WICHITA FALLS (KFDX/KJTL) — We continue to honor and recognize the remarkable women that make our Texoma community one-of-a-kind.

In the second installment, Carney Porter shines a light on Mary Ferguson, who has spent many years shining her bright light on countless programs, in the arts and culture community.

Who is Mary Ferguson?

“I think if you asked my friends or my family, they would say number one I’m a Yankee, don’t hold that against me. Not from this area,” Remarkable Women nominee Mary Ferguson said.

She may have grown up in the north, but Mary Ferguson has found her southern roots, especially in the Wichita Falls community, where she has dedicated herself to a variety of organizations. Something longtime friend Mary Cluley says she’s truly in awe of.

“She joined the junior league, she ended up being president of that, she joined the women’s forum, she was president of that, the carousel club, president of that,” a longtime friend of Mary Ferguson, Mary Cluley said.

While maintaining her philanthropic endeavors, Mary raised two daughters with her husband, john. Once they grew up and moved out of the house, the couple went through the empty nester’s phase, but that didn’t last for too long.

“We started opening our home to the junior hockey players and they’re just so fun, I mean to have young people in your house when you’re in your 50s and now 60s, they keep you young, they’re fun, the house is full of energy, we just loved it,” Ferguson said.

“They just moved into her house. Can you imagine three to four teenagers in your house for the school year? She was their mom while they were here, most of them were from up north, and that is incredible in itself,” Cluley said.

Mary and John have now taken their enthusiasm to help young people to Sheppard Air Force Base, helping to acclimate those who come from a different country and culture while also getting to keep that same youthful energy alive that she had grown to love. 

“Now we’re very involved with the Italian community at Sheppard Air Force base and have the students to our home, and kind of introduce them to Texas culture,” Ferguson said.

“They are the go-to people for the pilots that come in. They try to make them feel welcome, make their families feel welcome, they’re involved in all the events out there that the Italian pilots are involved in,” Cluley said.

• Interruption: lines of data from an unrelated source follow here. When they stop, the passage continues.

- cubic calcium yttrium oxide CaY$_{2}$O$_{4}$ in Fd$\bar{3}$m, point defect $\mathrm{V_{Ca}}$: r2SCAN, against HSE06's band edges depth ΔE of the deepest defect level from the closer of E$_{c}$ and E$_{v}$ 1.76 eV
- Cu2CdGeTe4 in I-42m, interstitial H: r2SCAN+rVV10, against HSE06's band edges depth ΔE of the deepest defect level from the closer of E$_{c}$ and E$_{v}$ 0.21 eV, donor depth below E$_{c}$ 0.21 eV, acceptor level above the VBM 0.47 eV, formation energy of H_i⁺ at the VBM 1.40 eV
- BiTaO4 in P-1, interstitial Co: r2SCAN, against HSE06's band edges depth ΔE of the deepest defect level from the closer of E$_{c}$ and E$_{v}$ 1.80 eV
- orthorhombic calcium platinum antimonide Ca$_{3}$PtSb$_{2}$ in Pnma, point defect $\mathrm{H_{i}}$: a hydrogen-like model (on r2SCAN+rVV10's band mass) (remark: a hydrogen-like estimate) depth ΔE of the deepest defect level from the closer of E$_{c}$ and E$_{v}$ 0.02 eV, acceptor level above the VBM 0.02 eV
- Sn3GeO8 in Immm, interstitial Co: r2SCAN, against HSE06's band edges depth ΔE of the deepest defect level from the closer of E$_{c}$ and E$_{v}$ 1.11 eV
- In4Sn3O12 in P-1, interstitial I: r2SCAN, against HSE06's band edges depth ΔE of the deepest defect level from the closer of E$_{c}$ and E$_{v}$ 1.18 eV
- Bi2Se3 in C2/m, interstitial H: a hydrogen-like model (on r2SCAN+rVV10's band mass) (remark: a hydrogen-like estimate) depth ΔE of the deepest defect level from the closer of E$_{c}$ and E$_{v}$ 0.00 eV, donor depth below E$_{c}$ 0.00 eV
- cubic magnesium cadmium oxide MgCd$_{3}$O$_{4}$ in P$\bar{4}$3m, point defect $\mathrm{Ni_{i}}$: r2SCAN, against HSE06's band edges depth ΔE of the deepest defect level from the closer of E$_{c}$ and E$_{v}$ 0.28 eV
- alpha-PbO2-type SnO$_{2}$ in Pbcn, point defect $\mathrm{Co_{i}}$: r2SCAN, against HSE06's band edges depth ΔE of the deepest defect level from the closer of E$_{c}$ and E$_{v}$ 1.17 eV
- rhombohedral strontium molybdenum oxide Sr$_{3}$MoO$_{6}$ in R$\bar{3}$, point defect $\mathrm{Ge_{Mo}}$: r2SCAN, against HSE06's band edges depth ΔE of the deepest defect level from the closer of E$_{c}$ and E$_{v}$ 1.91 eV
- orthorhombic gallium niobium oxide GaNb$_{3}$O$_{9}$ in Pmc2$_{1}$, point defect $\mathrm{Zn_{i}}$: r2SCAN, against HSE06's band edges depth ΔE of the deepest defect level from the closer of E$_{c}$ and E$_{v}$ 0.41 eV
- Sr3N2 in Ia-3, Ge on N's site: r2SCAN+rVV10, against HSE06's band edges depth ΔE of the deepest defect level from the closer of E$_{c}$ and E$_{v}$ 0.55 eV, Ge donor level below the conduction band minimum 0.55 eV, Ge acceptor ionization energy 1.22 eV
- tetragonal La$_{2}$MgO$_{2}$Se$_{2}$ in P$\bar{4}$m2, point defect $\mathrm{Ca_{La}}$: r2SCAN, against HSE06's band edges depth ΔE of the deepest defect level from the closer of E$_{c}$ and E$_{v}$ 0.55 eV, acceptor level above the VBM 0.55 eV
- RuO4 in P-43n, N on O's site: r2SCAN+rVV10, against HSE06's band edges depth ΔE of the deepest defect level from the closer of E$_{c}$ and E$_{v}$ 1.52 eV, donor depth below E$_{c}$ 1.52 eV
- stibioclaudetite (SbAsO$_{3}$) in P2$_{1}$/c, point defect $\mathrm{Ge_{As}}$: r2SCAN+rVV10, against HSE06's band edges depth ΔE of the deepest defect level from the closer of E$_{c}$ and E$_{v}$ 1.81 eV, donor depth below E$_{c}$ 2.69 eV, dopant acceptor ionization energy E$_{A}$ − E$_{V}$ 1.81 eV
- M-type YTaO$_{4}$, point defect $\mathrm{Mg_{i}}$: r2SCAN, against HSE06's band edges depth ΔE of the deepest defect level from the closer of E$_{c}$ and E$_{v}$ 1.21 eV
- cubic Ga$_{4}$As$_{3}$P in P$\bar{4}$3m, point defect $\mathrm{Cu_{Ga}}$: r2SCAN, against HSE06's band edges depth ΔE of the deepest defect level from the closer of E$_{c}$ and E$_{v}$ 0.66 eV
- cubic indium gallium antimonide InGa$_{7}$Sb$_{8}$ in F$\bar{4}$3m, point defect $\mathrm{Be_{Ga}}$: a hydrogen-like model (on r2SCAN+rVV10's band mass) (remark: a hydrogen-like estimate) depth ΔE of the deepest defect level from the closer of E$_{c}$ and E$_{v}$ 0.02 eV, beryllium acceptor ionization energy 0.02 eV
- cubic Mg$_{3}$P$_{2}$, point defect $\mathrm{Ge_{P}}$: r2SCAN+rVV10, against HSE06's band edges depth ΔE of the deepest defect level from the closer of E$_{c}$ and E$_{v}$ 1.09 eV, Ge donor level below the conduction band minimum 1.65 eV, Ge acceptor ionization energy 1.14 eV
- As2Te2S in R-3m, interstitial Al: r2SCAN+rVV10, against HSE06's band edges (remark: relaxed again to a volume 8% larger than its try's) depth ΔE of the deepest defect level from the closer of E$_{c}$ and E$_{v}$ 0.43 eV
- monoclinic Sr$_{3}$Ge$_{2}$Se$_{7}$ in P2$_{1}$/c, point defect $\mathrm{Na_{Sr}}$: r2SCAN+rVV10, against HSE06's band edges depth ΔE of the deepest defect level from the closer of E$_{c}$ and E$_{v}$ 0.62 eV, donor depth below E$_{c}$ 2.06 eV, acceptor level above the VBM 0.62 eV
- Bi6MoO12 in R-3, interstitial Zn: r2SCAN, against HSE06's band edges depth ΔE of the deepest defect level from the closer of E$_{c}$ and E$_{v}$ 0.18 eV
- trigonal cadmium zinc telluride CdZn$_{4}$Te$_{5}$ in P3m1, point defect $\mathrm{Sb_{Te}}$: r2SCAN+rVV10, against HSE06's band edges depth ΔE of the deepest defect level from the closer of E$_{c}$ and E$_{v}$ 0.74 eV, acceptor level above the VBM 0.74 eV
- tetragonal silver mercury indium telluride Ag$_{3}$Hg$_{2}$In$_{3}$Te$_{8}$ in P$\bar{4}$, point defect $\mathrm{H_{i}}$: a hydrogen-like model (on r2SCAN+rVV10's band mass) (remark: a hydrogen-like estimate) depth ΔE of the deepest defect level from the closer of E$_{c}$ and E$_{v}$ 0.01 eV, donor depth below E$_{c}$ 0.01 eV
- Bi4SeS5 in C2/m, interstitial H: a hydrogen-like model (on r2SCAN+rVV10's band mass) (remark: a hydrogen-like estimate) depth ΔE of the deepest defect level from the closer of E$_{c}$ and E$_{v}$ 0.00 eV, donor depth below E$_{c}$ 0.00 eV
- rhombohedral rubidium yttrium sulfide RbYS$_{2}$ in R$\bar{3}$m, point defect $\mathrm{P_{S}}$: r2SCAN+rVV10, against HSE06's band edges depth ΔE of the deepest defect level from the closer of E$_{c}$ and E$_{v}$ 1.36 eV, donor depth below E$_{c}$ 2.48 eV, acceptor level above the VBM 1.36 eV
- scheelite-type ScVO4 in I41/a, interstitial Ti: r2SCAN, against HSE06's band edges depth ΔE of the deepest defect level from the closer of E$_{c}$ and E$_{v}$ 1.69 eV
- pyrite-type GeN2 in Pa-3, Li on Ge's site: r2SCAN, against HSE06's band edges depth ΔE of the deepest defect level from the closer of E$_{c}$ and E$_{v}$ 0.89 eV
- CaBi2O6 in P-31m, interstitial Cu: r2SCAN, against HSE06's band edges depth ΔE of the deepest defect level from the closer of E$_{c}$ and E$_{v}$ 0.97 eV
- cubic magnesium cadmium telluride MgCd$_{3}$Te$_{4}$ in P$\bar{4}$3m, point defect $\mathrm{H_{i}}$: r2SCAN+rVV10, against HSE06's band edges depth ΔE of the deepest defect level from the closer of E$_{c}$ and E$_{v}$ 0.86 eV, donor depth below E$_{c}$ 0.86 eV, acceptor level above the VBM 1.14 eV, formation energy of H_i⁺ at the VBM 1.07 eV
- cubic zinc beryllium selenide ZnBe$_{3}$Se$_{4}$ in P$\bar{4}$3m, point defect $\mathrm{Li_{Be}}$: a hydrogen-like model (on r2SCAN's band mass) (remark: a hydrogen-like estimate) depth ΔE of the deepest defect level from the closer of E$_{c}$ and E$_{v}$ 0.19 eV, acceptor level above the VBM 0.19 eV
- monoclinic Bi$_{2}$O$_{2}$(SO$_{4}$) in C2/c, point defect $\mathrm{H_{i}}$: r2SCAN+rVV10, against HSE06's band edges depth ΔE of the deepest defect level from the closer of E$_{c}$ and E$_{v}$ 0.92 eV, donor depth below E$_{c}$ 0.92 eV, acceptor level above the VBM 3.12 eV, formation energy of H_i⁺ at the VBM -1.26 eV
Computed values

Calculations on C5HF4N in Pnma with r²SCAN+rVV10 (remark: without LO-TO splitting) yield a highest phonon wavenumber at q = 0 (without LO–TO splitting) of 3242 cm^-1.

Calculations on the strontium ruthenium oxide Sr7Ru4O19 in C2/m with r²SCAN (remark: without LO-TO splitting) yield a highest phonon wavenumber at q = 0 (without LO–TO splitting) of 756 cm^-1.

Calculations on KAg2PS4 in I-42m with r²SCAN (remark: without LO-TO splitting) yield a highest phonon wavenumber at q = 0 (without LO–TO splitting) of 522 cm^-1.

With r²SCAN, we obtain for the magnesium zinc molybdenum oxide Mg2ZnMoO6 in R3 (remark: without LO-TO splitting) a highest phonon wavenumber at q = 0 (without LO–TO splitting) of 812 cm^-1.

With r²SCAN, we obtain for Hf3GeO8 in P-43m (remark: without LO-TO splitting) a highest phonon wavenumber at q = 0 (without LO–TO splitting) of 761 cm^-1.

Calculations on Sr2Sb2O2Te3 in C2/m with r²SCAN+rVV10 (remark: without LO-TO splitting) yield a highest phonon wavenumber at q = 0 (without LO–TO splitting) of 581 cm^-1.

Calculations on Tl2Au2P2Se6 in C2/m with r²SCAN+rVV10 (remark: without LO-TO splitting) yield a highest phonon wavenumber at q = 0 (without LO–TO splitting) of 483 cm^-1.

With r²SCAN, we obtain for the bismuth copper vanadium oxide Bi4Cu3V2O14 in P-1 (remark: has imaginary modes; without LO-TO splitting) a highest phonon wavenumber at q = 0 (without LO–TO splitting) of 913 cm^-1.

With r²SCAN+rVV10, we obtain for Th3P4-type Th3As4 (remark: without LO-TO splitting) a highest phonon wavenumber at q = 0 (without LO–TO splitting) of 194 cm^-1.

Calculations on ThPt2Ge2 in P4/nmm with r²SCAN (remark: has imaginary modes; without LO-TO splitting) yield a highest phonon wavenumber at q = 0 (without LO–TO splitting) of 246 cm^-1.

Calculations on the barium bismuth aluminum oxide BaBi2Al4O12 in I4/m with r²SCAN (remark: without LO-TO splitting) yield a highest phonon wavenumber at q = 0 (without LO–TO splitting) of 763 cm^-1.

With r²SCAN, we obtain for the calcium gallium nitride Ca6GaN5 in P63/mcm (remark: without LO-TO splitting) a highest phonon wavenumber at q = 0 (without LO–TO splitting) of 714 cm^-1.

With r²SCAN, we obtain for Rb2LiGaF6 in R-3m (remark: without LO-TO splitting) a highest phonon wavenumber at q = 0 (without LO–TO splitting) of 543 cm^-1.

With r²SCAN, we obtain for CuAl5Se8 in P-42m (remark: without LO-TO splitting) a highest phonon wavenumber at q = 0 (without LO–TO splitting) of 425 cm^-1.

With r²SCAN, we obtain for cubic perovskite cesium magnesium fluoride (remark: without LO-TO splitting) a highest phonon wavenumber at q = 0 (without LO–TO splitting) of 303 cm^-1.

With r²SCAN, we obtain for AgAlS2 (silver aluminum disulfide) in P3m1 (remark: without LO-TO splitting) a highest phonon wavenumber at q = 0 (without LO–TO splitting) of 445 cm^-1.

Calculations on the barium titanium oxide Ba3TiO5 in I4/mcm with r²SCAN (remark: has imaginary modes; without LO-TO splitting) yield a highest phonon wavenumber at q = 0 (without LO–TO splitting) of 771 cm^-1.

With r²SCAN+U, we obtain for SmVO3 in Pnma (remark: without LO-TO splitting) a highest phonon wavenumber at q = 0 (without LO–TO splitting) of 702 cm^-1.

Calculations on PdS2O6F2 in P-3 with r²SCAN+rVV10 (remark: without LO-TO splitting) yield a highest phonon wavenumber at q = 0 (without LO–TO splitting) of 1219 cm^-1.

With r²SCAN+U, we obtain for CoW(PO4)2 in P21/m (remark: without LO-TO splitting) a highest phonon wavenumber at q = 0 (without LO–TO splitting) of 1259 cm^-1.

With PBEsol+U, we obtain for SrCaCo(PO4)2 in P-1 (remark: without LO-TO splitting) a highest phonon wavenumber at q = 0 (without LO–TO splitting) of 1113 cm^-1.

With r²SCAN+rVV10, we obtain for Ca2ZnSbP in P21/m (remark: without LO-TO splitting) a highest phonon wavenumber at q = 0 (without LO–TO splitting) of 382 cm^-1.

Calculations on AsOF in Cc with r²SCAN+rVV10 (remark: without LO-TO splitting) yield a highest phonon wavenumber at q = 0 (without LO–TO splitting) of 794 cm^-1.

With r²SCAN+rVV10, we obtain for the copper gold indium telluride CuAuIn2Te4 in I-42m (remark: without LO-TO splitting) a highest phonon wavenumber at q = 0 (without LO–TO splitting) of 178 cm^-1.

{"formula": "tetragonal Ca3Al2O6", "sg": "I4/mmm", "xc": "a hybrid's calculation of manganese's light (HSE06 ΔSCF on r²SCAN+U's structure, scaled to measurement)", "Mn²⁺ emission energy [eV]": 1.588}
{"formula": "cubic ZrPdSb", "sg": "F-43m", "xc": "r2SCAN", "cell volume per atom [Å³/atom]": 21.7, "experiment": "ZrPdSb (Pnma): volume 19.17 Å³/atom (diffraction)"}
{"formula": "NiSi2P3", "sg": "Imm2", "xc": "r2SCAN", "net magnetization [μB/atom]": 0.00}
{"formula": "cubic TaMn3(210) slab", "sg": "Fm-3m", "xc": "r2SCAN", "E_surf [J/m2]": 2.10}
{"formula": "Cd2Ge2AsP3", "sg": "C2", "case": "(30-1) surface", "xc": "r²SCAN+rVV10", "E_surf [J/m2]": 0.84}
{"formula": "orthorhombic SrCu2GeSe4(011) slab", "sg": "Ama2", "xc": "r2SCAN", "remark": "may be polar", "E_surf [J/m2]": 0.47}
{"formula": "triclinic Cu(SCN)2", "sg": "P-1", "xc": "HSE06", "calculated smallest direct gap [eV]": 2.27, "experiment": "band gap 1.3 eV (triclinic chain structure, powder, diffuse reflectance)"}
{"formula": "ZnGeO3 ilmenite", "xc": "r2SCAN", "hydrogenic donor binding energy [meV]": 21.9, "donor Bohr radius [angstrom]": 23.4, "static dielectric constant for point-charge screening": 14.0}
{"formula": "alpha-GaAsO4", "sg": "P3_121", "case": "neutral vacant O site", "xc": "HSE06", "net magnetic moment of the vacancy supercell relative to the pristine supercell [Bohr magnetons]": 0.00}
{"formula": "hexagonal Ga4Se3S(0001) slab", "sg": "P-6m2", "xc": "HSE06, as a correction to r²SCAN+rVV10", "HSE06 depth of the valence band maximum below the vacuum level [eV]": 5.45, "electron affinity χ of the lowest-energy surface calculated with HSE06 [eV]": 3.61}
{"formula": "rhombohedral Hf4C3P", "sg": "R-3m", "xc": "r2SCAN", "net magnetization [μB/atom]": 0.00}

While she continued to make a lasting impact to those in the Sheppard and sports community, she maintained her positions on the various boards she served, many of which focused on arts and culture. One always held a special place in her heart.

“We’ve always been really, really involved with the ballet theatre, and I think that probably is the work I’m most proud of,” Ferguson said.

In 2013, Mary served as the vice president of the Wichita Falls ballet theatre. A time when the ballet went through an immense amount of unforeseen struggles.

“When the former artistic director was retiring, unexpectedly, the ballet was going to go away and there were several of us that said this community needs the ballet theatre,” Ferguson said.

In the height of this crisis, Mary hired artistic directors Mishic and Valentine Liberatore and while settling into their new roles, they discovered the complexities of rebuilding a foundation from scratch,

“There was no money in the bank account, they had no studios, no money in the bank account, they just had a board and a bunch of really, really sad dancers that didn’t want to see the ballet leave,” Wichita Falls Ballet Theatre Executive Director Liberatore said.

Liberatore says thanks to Mary’s passion for the ballet, they were able to find solid ground during this pivotal time,

“She was vice president and then president for two years and those two years were really instrumental. She helped us get organized and get policies and procedures and things that the ballet theatre really hadn’t had in place for many years prior, we now have in place because she put the right people at the right time in the right positions to help us to create what we are now ten years later,” Liberator said.

And it’s because of that determination that the Wichita Falls ballet theatre is now celebrating a milestone, 60 years in the making.

“I think you’ve got to have some grace when you do this work, hopefully, I have shown that, to some degree. And making a difference in the community,” Ferguson said.

While she may be enjoying retirement or what she calls her puttering phase of life, Mary says she will never stop being an advocate for the arts and culture community.